- What you need to do -
Return exactly the lines below, starting with the one that has "Al 0.016 0.042 0.733" and going on through the one that has "Ga 4.21 4.212 12.65".

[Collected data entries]
⁂
Relaxed structures: In0.5625Ga0.4375As/In0.4375Al0.4375Ga0.125As0.875P0.125 on InP(001)

Each layer is strained to the substrate's lattice, and an alloy is one quasirandom cell.

Bulk In0.4375Al0.4375Ga0.125As0.875P0.125, strained in its (001) plane (7 Al, 14 As, 2 Ga, 7 In and 2 P atoms), relaxed in r2SCAN+rVV10:
32
Lattice="8.3226 0 0 0 8.3226 0 0 0 11.4865" pbc="T T T"
Al 0.016 0.042 0.733
In 0.027 4.102 0.729
Ga 4.139 4.156 0.712
Al 4.147 8.312 0.709
As 6.235 0.105 2.028
As 2.09 0.008 2.115
As 6.132 4.069 2.145
As 2.197 4.163 2.23
Al 6.197 2.042 3.527
Al 2.118 2.052 3.522
Al 2.117 6.281 3.548
In 6.207 6.288 3.554
As 0 2.075 4.802
As 4.152 1.959 4.922
As 0.105 6.252 4.95
As 4.054 6.361 5.066
In 0.017 4.114 6.445
In 4.144 4.11 6.433
In 0.058 0.053 6.478
Al 4.101 0.055 6.479
P 2.199 0.111 7.91
As 6.131 0.088 7.881
As 2.087 4.068 8.026
As 6.235 4.072 7.996
Al 2.116 2.011 9.343
Ga 6.202 2.043 9.38
In 2.159 6.32 9.388
In 6.168 6.275 9.42
As 0.018 1.955 10.674
As 4.138 2.065 10.792
As 0.009 6.346 10.867
P 4.154 6.242 10.977

A superlattice of the two layers (12 Al, 46 As, 14 Ga, 22 In and 2 P atoms), relaxed in r2SCAN:
96
Lattice="8.3226 0 0 0 8.3226 0 0 0 34.9506" pbc="T T T"
Ga 4.16 4.166 0.734
In 8.319 4.154 0.701
In 4.165 0.005 0.817
In 8.319 0.008 0.761
As 2.164 4.219 2.175
As 6.157 4.16 2.21
As 6.256 0.01 2.392
As 2.066 8.249 2.358
Ga 6.228 2.144 3.69
Ga 2.091 6.175 3.668
Ga 6.23 6.187 3.663
In 2.09 2.136 3.76
As 4.166 6.149 5.047
As 8.316 6.136 5.033
As 4.286 2.179 5.187
As 8.196 2.188 5.168
Ga 4.203 4.209 6.567
Ga 8.279 4.206 6.566
In 4.202 8.283 6.585
In 8.274 8.283 6.588
As 2.08 4.172 7.876
As 6.241 4.274 8.004
As 2.088 0.01 8.095
As 6.225 8.22 8.221
In 2.102 2.161 9.574
In 6.226 2.15 9.583
In 2.1 6.181 9.568
Ga 6.23 6.18 9.572
As 8.216 6.21 10.998
As 0.005 2.101 11.125
As 4.275 6.116 11.071
As 4.164 2.216 11.202
Ga 4.21 4.212 12.65
In 4.202 8.286 12.563
In 8.271 8.275 12.61
In 8.284 4.202 12.658
As 2.183 4.292 14.061
As 2.098 8.195 14.091
As 6.211 0 14.234
As 6.149 4.169 14.203
In 2.113 2.088 15.488
Ga 6.195 2.085 15.589
Ga 2.121 6.24 15.566
Ga 6.207 6.243 15.592
As 8.253 2.014 16.94
As 0.008 6.307 16.903
As 4.158 6.242 17.019
As 4.214 2.084 17.058
Al 0.004 8.32 18.342
In 0.007 4.169 18.438
Ga 4.161 4.165 18.412
Al 4.157 8.321 18.393
As 6.252 0.067 19.706
As 2.072 8.312 19.763
As 6.131 4.092 19.872
As 2.196 4.173 19.912
Al 2.107 2.043 21.187
Al 6.208 2.027 21.2
Al 2.116 6.281 21.238
In 6.206 6.295 21.289
As 0.003 2.068 22.494
As 4.148 1.946 22.595
As 0.115 6.25 22.66
As 4.041 6.36 22.775
In 0.02 4.106 24.149
In 4.14 4.096 24.129
In 0.06 0.053 24.184
Al 4.096 0.056 24.18
P 2.201 0.11 25.618
As 6.128 0.084 25.584
As 2.088 4.063 25.739
As 6.234 4.067 25.705
Al 2.116 2.002 27.055
Ga 6.2 2.033 27.094
In 2.157 6.322 27.106
In 6.171 6.275 27.138
As 0.021 1.933 28.39
As 4.133 2.056 28.505
As 0.011 6.363 28.602
P 4.154 6.246 28.703
In 0.036 4.089 29.906
Ga 4.134 4.147 29.914
Al 4.149 8.317 29.933
Al 0.021 0.051 29.987
As 6.219 0.124 31.28
As 6.147 4.044 31.314
As 2.116 0.017 31.379
As 2.183 4.146 31.429
In 6.208 6.249 32.722
Al 2.129 2.076 32.793
Al 6.192 2.079 32.78
Al 2.124 6.248 32.763
As 8.318 2.067 34.067
As 0.088 6.258 34.122
As 4.163 2.149 34.226
As 4.085 6.175 34.257
Relaxed structures: ZrAsBr

Sheets with different numbers of (0001) layers were taken from layered ZrAsBr, stacked as in the bulk. Each sheet stands free in vacuum, and its atoms and in-plane lattice relaxed.

ZrAsBr (P3m1), relaxed in PBE+D3(BJ) (GPAW):
{"group": "P3m1", "cell": {"a": 3.763, "c": 6.183}, "sites": [["As", "1a", 0, 0, 0.747], ["Br", "1c", "2/3", "1/3", 0.2758], ["Zr", "1b", "1/3", "2/3", 0.9772]]}

A sheet of ZrAsBr (P3m1), 1 layer, relaxed in PBE+D3(BJ) (GPAW):
3
Lattice="3.7793 0 0 -1.8896 3.273 0 0 0 16.2729" pbc="T T F"
As 0 0 6.503
Zr 0 2.182 7.911
Br 1.89 1.091 9.785

A sheet of ZrAsBr (P3m1), 2 layers, relaxed in PBE+D3(BJ) (GPAW):
6
Lattice="3.7693 0 0 -1.8846 3.2643 0 0 0 22.4683" pbc="T T F"
As 0 0 6.478
Zr 0 2.176 7.892
Br 1.885 1.088 9.757
As 0 0 12.717
Zr 0 2.176 14.133
Br 1.885 1.088 16.006

A sheet of ZrAsBr (P3m1), 3 layers, relaxed in PBE+D3(BJ) (GPAW):
9
Lattice="3.7658 0 0 -1.8829 3.2613 0 0 0 28.6636" pbc="T T F"
As 0 0 6.463
Zr 0 2.174 7.879
Br 1.883 1.087 9.745
As 0 0 12.694
Zr 0 2.174 14.113
Br 1.883 1.087 15.974
As 0 0 18.924
Zr 0 2.174 20.344
Br 1.883 1.087 22.217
⁂
- Written reply -
Al 0.016 0.042 0.733
In 0.027 4.102 0.729
Ga 4.139 4.156 0.712
Al 4.147 8.312 0.709
As 6.235 0.105 2.028
As 2.09 0.008 2.115
As 6.132 4.069 2.145
As 2.197 4.163 2.23
Al 6.197 2.042 3.527
Al 2.118 2.052 3.522
Al 2.117 6.281 3.548
In 6.207 6.288 3.554
As 0 2.075 4.802
As 4.152 1.959 4.922
As 0.105 6.252 4.95
As 4.054 6.361 5.066
In 0.017 4.114 6.445
In 4.144 4.11 6.433
In 0.058 0.053 6.478
Al 4.101 0.055 6.479
P 2.199 0.111 7.91
As 6.131 0.088 7.881
As 2.087 4.068 8.026
As 6.235 4.072 7.996
Al 2.116 2.011 9.343
Ga 6.202 2.043 9.38
In 2.159 6.32 9.388
In 6.168 6.275 9.42
As 0.018 1.955 10.674
As 4.138 2.065 10.792
As 0.009 6.346 10.867
P 4.154 6.242 10.977

A superlattice of the two layers (12 Al, 46 As, 14 Ga, 22 In and 2 P atoms), relaxed in r2SCAN:
96
Lattice="8.3226 0 0 0 8.3226 0 0 0 34.9506" pbc="T T T"
Ga 4.16 4.166 0.734
In 8.319 4.154 0.701
In 4.165 0.005 0.817
In 8.319 0.008 0.761
As 2.164 4.219 2.175
As 6.157 4.16 2.21
As 6.256 0.01 2.392
As 2.066 8.249 2.358
Ga 6.228 2.144 3.69
Ga 2.091 6.175 3.668
Ga 6.23 6.187 3.663
In 2.09 2.136 3.76
As 4.166 6.149 5.047
As 8.316 6.136 5.033
As 4.286 2.179 5.187
As 8.196 2.188 5.168
Ga 4.203 4.209 6.567
Ga 8.279 4.206 6.566
In 4.202 8.283 6.585
In 8.274 8.283 6.588
As 2.08 4.172 7.876
As 6.241 4.274 8.004
As 2.088 0.01 8.095
As 6.225 8.22 8.221
In 2.102 2.161 9.574
In 6.226 2.15 9.583
In 2.1 6.181 9.568
Ga 6.23 6.18 9.572
As 8.216 6.21 10.998
As 0.005 2.101 11.125
As 4.275 6.116 11.071
As 4.164 2.216 11.202
Ga 4.21 4.212 12.65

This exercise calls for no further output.